- SUPPLIED PASSAGE -
########################################

Re: [PATCH] mm/swap_state: remove unnecessary lru_add_drain() from readahead
From: Shakeel Butt
Date: Mon Jun 08 2026 - 13:22:35 EST
On Mon, Jun 08, 2026 at 07:32:42AM -0700, Usama Arif wrote:
> swap_cluster_readahead() and swap_vma_readahead() end the readahead
> loop with an explicit lru_add_drain() call. That drain is a leftover
> from 2.6.12 era code and serves no functional purpose for the callers:
>
> - do_swap_page() ignores LRU residency for the readahead folios;
> it only needs the target folio it called swapin_readahead() for,
> and if the write-fault path needs the target folio on the LRU to count
> references accurately, it runs its own lru_add_drain() at the
> wp_can_reuse_anon_folio() and do_swap_page() sites.
>
> - shmem_swapin_cluster() immediately locks the returned folio, waits
> for writeback, then operates on it - LRU residency of either the target
> or the readahead folios is irrelevant.
>
> - try_to_unuse() likewise locks the folio and calls unuse_pte() without
> depending on LRU presence.
>
> Folios newly added to the swap cache by the readahead loop sit in
> the per-CPU LRU folio_batch and will be drained naturally as the
> batch fills (FOLIO_BATCH_SIZE),by the next reclaim/compaction
> lru_add_drain_all() and so on. The unconditional drain only
> synchronously flushes a partial batch and forces contention on
> lruvec_lock.

########################################

- WORK TO BE COMPLETED -
Using the patch email about lru_add_drain(), please answer these short questions, marking your answers the same way.
(a) Which two functions end the readahead loop with an explicit lru_add_drain() call?
(b) What does shmem_swapin_cluster() do immediately with the returned folio?
(c) On which lock does the unconditional drain force contention?

########################################

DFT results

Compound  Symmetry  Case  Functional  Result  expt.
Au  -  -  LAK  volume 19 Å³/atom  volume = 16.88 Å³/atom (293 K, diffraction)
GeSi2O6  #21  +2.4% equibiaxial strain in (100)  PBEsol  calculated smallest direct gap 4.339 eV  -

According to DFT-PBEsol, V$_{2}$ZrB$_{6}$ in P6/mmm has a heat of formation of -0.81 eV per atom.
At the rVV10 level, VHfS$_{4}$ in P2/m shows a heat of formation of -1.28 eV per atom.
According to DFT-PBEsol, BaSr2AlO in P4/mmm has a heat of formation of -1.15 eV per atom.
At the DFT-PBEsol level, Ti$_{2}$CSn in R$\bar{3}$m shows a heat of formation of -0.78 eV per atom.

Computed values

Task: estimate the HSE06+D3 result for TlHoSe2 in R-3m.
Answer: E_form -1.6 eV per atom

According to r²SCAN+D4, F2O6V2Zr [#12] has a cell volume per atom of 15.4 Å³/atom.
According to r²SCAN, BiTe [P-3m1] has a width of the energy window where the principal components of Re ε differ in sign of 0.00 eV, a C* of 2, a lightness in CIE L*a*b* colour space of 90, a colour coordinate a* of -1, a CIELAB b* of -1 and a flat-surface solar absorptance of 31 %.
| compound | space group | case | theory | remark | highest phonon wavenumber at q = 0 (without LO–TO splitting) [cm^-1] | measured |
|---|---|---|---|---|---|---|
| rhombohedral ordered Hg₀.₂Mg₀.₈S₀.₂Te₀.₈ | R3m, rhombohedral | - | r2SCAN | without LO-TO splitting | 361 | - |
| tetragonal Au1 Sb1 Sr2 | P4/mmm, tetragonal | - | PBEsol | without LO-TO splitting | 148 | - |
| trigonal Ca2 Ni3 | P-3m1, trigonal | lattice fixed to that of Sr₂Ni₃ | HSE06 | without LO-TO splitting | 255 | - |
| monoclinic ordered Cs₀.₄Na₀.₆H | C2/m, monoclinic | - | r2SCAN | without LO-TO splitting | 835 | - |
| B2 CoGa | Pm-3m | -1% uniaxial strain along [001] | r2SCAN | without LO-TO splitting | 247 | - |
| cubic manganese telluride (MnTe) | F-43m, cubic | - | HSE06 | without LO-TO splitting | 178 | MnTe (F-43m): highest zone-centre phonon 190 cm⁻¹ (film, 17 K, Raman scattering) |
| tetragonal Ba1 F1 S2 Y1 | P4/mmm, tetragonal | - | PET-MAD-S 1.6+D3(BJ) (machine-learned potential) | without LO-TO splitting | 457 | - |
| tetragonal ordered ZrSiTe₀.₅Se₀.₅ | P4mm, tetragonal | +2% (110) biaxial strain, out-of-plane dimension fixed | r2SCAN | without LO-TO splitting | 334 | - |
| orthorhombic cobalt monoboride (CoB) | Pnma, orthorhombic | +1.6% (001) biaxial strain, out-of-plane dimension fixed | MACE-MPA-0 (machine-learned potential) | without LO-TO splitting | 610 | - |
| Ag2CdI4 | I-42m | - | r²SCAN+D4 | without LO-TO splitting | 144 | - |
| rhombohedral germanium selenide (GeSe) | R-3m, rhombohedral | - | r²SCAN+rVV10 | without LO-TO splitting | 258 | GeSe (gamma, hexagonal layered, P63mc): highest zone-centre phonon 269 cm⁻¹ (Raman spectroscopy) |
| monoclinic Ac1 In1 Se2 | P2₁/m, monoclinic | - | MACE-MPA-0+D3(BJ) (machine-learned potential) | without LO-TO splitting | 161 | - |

########################################

- OUTPUT FOR THIS TASK -
(a) swap_cluster_readahead() and swap_vma_readahead()
(b) It locks it.
(c) lruvec_lock